PowerDB - OLAP
Online analytical processing (OLAP) aims at analyzing vast amounts of data in order to prepare strategic decisions. Modern OLAP systems must cope with very large volumes of data and at the same time must allow for short response times to facilitate interactive usage. Another requirement, which is getting more and more important, is that the data analyzed should be up-to-date.
We aim at these requirements using a cluster of databases as basic infrastructure. Our approach features a distinguished coordinator that 'manages' the entire cluster: The coordinator decides what to store at each cluster node. It is responsible for scheduling and routing of client requests within the cluster. Such a cluster is becoming a cost-effective alternative to more expensive commercial supercomputers. It gives us parallelism and provides "scale-out" characteristics. By deploying commercial off-the-shelf components (COTS) we are also in line with the general research theme of our group, i.e., building large systems from standard hardware and software components.

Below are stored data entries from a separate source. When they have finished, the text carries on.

With r²SCAN, we obtain for an extra Al atom in amorphous W39Si23N38 (relaxed from the largest voids, mean over sites) (remark: not checked against measurements; a learned potential made the glass; the glass settled further at some sites) a solution energy relative to bulk Al of -0.85 eV.
Calculations on an added Ru atom in a-SiN:H (H content 20 at.%) (charge state -1, EF at midgap, averaged over the lowest-energy site of each cell) with HSE06 on r2SCAN geometries (remark: not checked against measurements; the glass is a bond-switching model; the glass settled further in some cells) yield an E_sol vs. isolated Ru atom of -3.12 eV.
Calculations on the hydrogen interstitial (H(i)) in Mo3Al [#223] (minimum-energy configuration, H uptake from H2 gas) with RPBE on rescaled r2SCAN geometries (remark: not checked against measurements) yield an energy of solution ΔE_sol (ZPE not included) of 0.59 eV and a solution energy with zero-point vibrational energy (ZPVE) evaluated at the r2SCAN level of 0.68 eV.
Calculations on a copper atom occupying a titanium lattice site (Cu(Ti)) in titanium diboride [#191] with optB86b-vdW on r2SCAN geometries (remark: not checked against measurements; may not be converged with the cell's size) yield a dissolution energy of Cu with elemental bulk Cu and Ti as reference states of 5.07 eV.
Calculations on the chlorine interstitial (Cl(i)) in ruthenium monoaluminide [#221] (ground-state configuration, Cl adjacent to 2 Al and 4 Ru, Cl2 gas as the Cl reservoir) with RPBE on rescaled r2SCAN geometries (remark: not checked against measurements) yield an energy of solution ΔE_sol (ZPE not included) of 4.94 eV and a solution energy with zero-point vibrational energy (ZPVE) evaluated at the r2SCAN level of 5.00 eV.
With PBE0-D3(BJ) on r2SCAN+rVV10 geometries, we obtain for one HF molecule in amorphous SiO2 (at one cell's lowest site, centred 2.63 Å from the nearest atom of the undisturbed glass, closest contact H to O 1.73 Å) (remark: not checked against measurements; a learned potential made the glass) a binding energy of the dissolved species in the host (free gas as zero, negative if bound) of -0.39 eV.
With DD-PBE0 on r2SCAN geometries, we obtain for interstitial Na in amorphous LaAlO3 (charge state +1, EF at midgap, averaged over the lowest-energy site of each cell) (remark: not checked against measurements; a learned potential made the glass) an E_sol vs. isolated Na atom of -2.15 eV.
With r2SCAN+rVV10, we obtain for one Ne atom in non-crystalline TiO2 (lowest-energy interstitial site of one cell, centre 2.58 Å from the nearest pristine host atom, shortest contact with the host Ne···O 2.65 Å) (remark: not checked against measurements; a learned potential made the glass) a binding energy of the dissolved species in the host (free gas as zero, negative if bound) of -0.05 eV and a zero-point energy correction to the solution energy of 0.02 eV.
Calculations on amorphous BN (sp²-bonded) containing one interstitial Sn atom (charge state +1, EF at midgap, averaged over the lowest-energy site of each cell) with r²SCAN (remark: not checked against measurements; the glass is a bond-switching model; the glass settled further in some cells; charge or spin leaves the guest in some cells) yield a solution energy relative to bulk Sn of 0.92 eV and an E_sol vs. isolated Sn atom of -2.21 eV.
With r2SCAN+rVV10 on r2SCAN geometries, we obtain for interstitial Cu in amorphous Si3N4 (charge state +2, EF at midgap, averaged over the lowest-energy site of each cell) (remark: not checked against measurements; a learned potential made the glass; the guest binds to a flaw of the glass in some cells) a solution energy relative to bulk Cu of 2.85 eV and an E_sol vs. isolated Cu atom of -1.28 eV.
Calculations on one N2 molecule in amorphous SiCN:H with a hydrogen content of 21 at.% (simulation cell Si46N32C26H28) (lowest-energy interstitial site of one cell, centre 1.79 Å from the nearest pristine host atom, shortest contact with the host N···H 2.41 Å) with r2SCAN+rVV10 (remark: not checked against measurements; the glass is a bond-switching model; bonds of the glass change; for the intact gas, which may also react with the glass; counted from a lower form of the glass) yield a binding energy of the dissolved species in the host (free gas as zero, negative if bound) of -0.24 eV and a zero-point energy correction to the solution energy of 0.02 eV.
With r2SCAN+rVV10, we obtain for one H2 molecule in hydrogenated amorphous silicon carbide (a-SiC:H, 42 at.% H, Si40C44H60 cell) (deepest energy well in a single cell, centered 2.37 Å from the closest atom of the undisturbed matrix, with a closest H–H contact of 2.32 Å) (remark: not checked against measurements; the glass is a bond-switching model) a binding energy of the dissolved species in the host (free gas as zero, negative if bound) of -0.11 eV and a zero-point energy correction to the solution energy of 0.06 eV.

We concentrate on full replication as physical data organization scheme. This gives us inter-query parallelism and fault tolerance. The aim of our research is the development and evaluation of sophisticated routing and scheduling strategies. So far, we have investigated query routing techniques which take the state of the component caches into account to maximize the cache hit rate. An important constraint is that the coordinator respects the principle of encapsulation when accessing its components. Consequently, it cannot look up the cache directories. Instead, it must base its routing decisions on the history of past queries only. Nevertheless, our techniques proofed very effective and better than state-of-the-art strategies by a factor of two with regard to mean response time.
Scheduling ensures the correct interleaved execution of queries and updates, and that updates go to all replicas. We investigate scheduling strategies, which allow to deal query-result accuracy for performance. We refer to these strategies as freshness-aware scheduling. The idea is that update propagation can be interleaved with query processing more efficiently in the presence of queries that agree to be evaluated on stale data: Queries are only evaluated on cluster nodes whose fresh-ness meets the minimal degree of freshness specified by the query. Refresh transactions propagate updates to replicas using a lazy replication approach. Preliminary experiments show that this results in a much higher degree of scalability and only a minimal slowdown of queries and updates.
We have developed a full-fledged cluster of databases prototype. It features a freshness-aware scheduler and a cache-approximation query router, and can process arbitrary SQL92-compliant query and update transactions. This allows the use of queries of realistic complexity, i.e., the TPC-R benchmark for decision support systems, for the evaluation of our algorithms.